Monday, April 6, 2015

Serious sociology

This is a follow-up to my post of a couple of weeks ago.  In the general media, I've encountered a lot of claims that educational mobility is declining--that it's become less common for children of parents with little education to move "up" or children of parents with lots of education to move "down".*  Although I'm reasonably familiar with the scholarly literature on occupational and income mobility, I don't know of anything on educational mobility, and a search of Google Scholar didn't come up with anything very promising.  

So I did a basic analysis using the General Social Survey, which asked people how much schooling they had, and also how much their father had.  I made a tables of father's education by own education for six groups:  born in 1909 or before, born 1910-19, 1920-29, 1930-54, 1955-69, and 1970-90.  Both were classified into seven categories:  6th grade or less, 7th or 8th grade, some high school, high school graduate, some college, college graduate, and graduate education. I restricted this to white men because it seems pretty likely that the trends will be different for women and non-white men, and to people age 25 or over because many of those below that age are still in school.
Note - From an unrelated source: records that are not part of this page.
Relaxed structures: HfTa2C2Si

Hydrostatic pressure was applied to HfTa2C2Si. The atoms and the lattice relaxed at each pressure.

HfTa2C2Si (P-3m1), unstable to distortion according to a learned potential, relaxed in r2SCAN (VASP):
{"group": "P-3m1", "cell": {"a": 3.17, "c": 9.3}, "sites": [["C", "2d", "1/3", "2/3", 0.8489], ["Hf", "1a", 0, 0, 0], ["Si", "1b", 0, 0, 0.5], ["Ta", "2d", "1/3", "2/3", 0.2755]]}

HfTa2C2Si (P-3m1), unstable to distortion according to a learned potential, relaxed in vdW-DF-cx (SIESTA):
{"group": "P-3m1", "cell": {"a": 3.161, "c": 9.302}, "sites": [["C", "2d", "1/3", "2/3", 0.8489], ["Hf", "1a", 0, 0, 0], ["Si", "1b", 0, 0, 0.5], ["Ta", "2d", "1/3", "2/3", 0.2756]]}

HfTa2C2Si (P-3m1), at 2.5 GPa, relaxed in r2SCAN (VASP):
{"group": "P-3m1", "cell": {"a": 3.156, "c": 9.274}, "sites": [["C", "2d", "1/3", "2/3", 0.849], ["Hf", "1a", 0, 0, 0], ["Si", "1b", 0, 0, 0.5], ["Ta", "2d", "1/3", "2/3", 0.2761]]}

HfTa2C2Si (P-3m1), at 2.5 GPa, relaxed in PBEsol (Quantum ESPRESSO):
{"group": "P-3m1", "cell": {"a": 3.132, "c": 9.263}, "sites": [["C", "2d", "1/3", "2/3", 0.8491], ["Hf", "1a", 0, 0, 0], ["Si", "1b", 0, 0, 0.5], ["Ta", "2d", "1/3", "2/3", 0.2761]]}

HfTa2C2Si (P-3m1), at 2.5 GPa, relaxed in vdW-DF-cx (SIESTA):
{"group": "P-3m1", "cell": {"a": 3.148, "c": 9.276}, "sites": [["C", "2d", "1/3", "2/3", 0.849], ["Hf", "1a", 0, 0, 0], ["Si", "1b", 0, 0, 0.5], ["Ta", "2d", "1/3", "2/3", 0.2762]]}

HfTa2C2Si (P-3m1), at 5 GPa, relaxed in r2SCAN (VASP):
{"group": "P-3m1", "cell": {"a": 3.143, "c": 9.252}, "sites": [["C", "2d", "1/3", "2/3", 0.8491], ["Hf", "1a", 0, 0, 0], ["Si", "1b", 0, 0, 0.5], ["Ta", "2d", "1/3", "2/3", 0.2767]]}

HfTa2C2Si (P-3m1), at 5 GPa, relaxed in PBEsol (Quantum ESPRESSO):
{"group": "P-3m1", "cell": {"a": 3.12, "c": 9.239}, "sites": [["C", "2d", "1/3", "2/3", 0.8492], ["Hf", "1a", 0, 0, 0], ["Si", "1b", 0, 0, 0.5], ["Ta", "2d", "1/3", "2/3", 0.2767]]}

HfTa2C2Si (P-3m1), at 5 GPa, relaxed in vdW-DF-cx (SIESTA):
{"group": "P-3m1", "cell": {"a": 3.136, "c": 9.251}, "sites": [["C", "2d", "1/3", "2/3", 0.849], ["Hf", "1a", 0, 0, 0], ["Si", "1b", 0, 0, 0.5], ["Ta", "2d", "1/3", "2/3", 0.2769]]}

HfTa2C2Si (P-3m1), at 10 GPa, relaxed in r2SCAN (VASP):
{"group": "P-3m1", "cell": {"a": 3.119, "c": 9.213}, "sites": [["C", "2d", "1/3", "2/3", 0.8493], ["Hf", "1a", 0, 0, 0], ["Si", "1b", 0, 0, 0.5], ["Ta", "2d", "1/3", "2/3", 0.2778]]}

HfTa2C2Si (P-3m1), at 10 GPa, relaxed in PBEsol (Quantum ESPRESSO):
{"group": "P-3m1", "cell": {"a": 3.096, "c": 9.196}, "sites": [["C", "2d", "1/3", "2/3", 0.8493], ["Hf", "1a", 0, 0, 0], ["Si", "1b", 0, 0, 0.5], ["Ta", "2d", "1/3", "2/3", 0.2778]]}

HfTa2C2Si (P-3m1), at 10 GPa, relaxed in vdW-DF-cx (SIESTA):
{"group": "P-3m1", "cell": {"a": 3.112, "c": 9.203}, "sites": [["C", "2d", "1/3", "2/3", 0.8491], ["Hf", "1a", 0, 0, 0], ["Si", "1b", 0, 0, 0.5], ["Ta", "2d", "1/3", "2/3", 0.2779]]}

I fit a model that described the changes with a single number representing the difference from the last cohort.  The number represents the association between father's and son's education, so high numbers mean less mobility.  Here are the results as a figure:


The conventional wisdom seems to be right:  the association is substantially higher in the last generation (people born 1970-90), although there was some upward trend before then.  The scale of the vertical axis isn't meaningful, but in a rough way you could say the association is about twice as strong in the youngest cohort as in the oldest.  

  *I mean those in relative terms--how much education a person has relative to what other people in their generation has.  In an absolute sense, upward movement has been much more common, because average levels of education rose from generation to generation until the 1970s.  

2 comments:

  1. Out of curiosity, what measure of association did you use to summarize the within-cohort mobility table?

    ReplyDelete
  2. In a log-linear model, I included a variable equal to fs, where f and s are scores for father's and son's education, coded 1-7, and estimated its parameter separately for each generation. Those were what I showed in the figure. I also included all the dummy variables for father's and son's education, but did not allow them to differ by generation. So the model amounted to saying that the pattern of association might be complicated, but any changes took a simple form.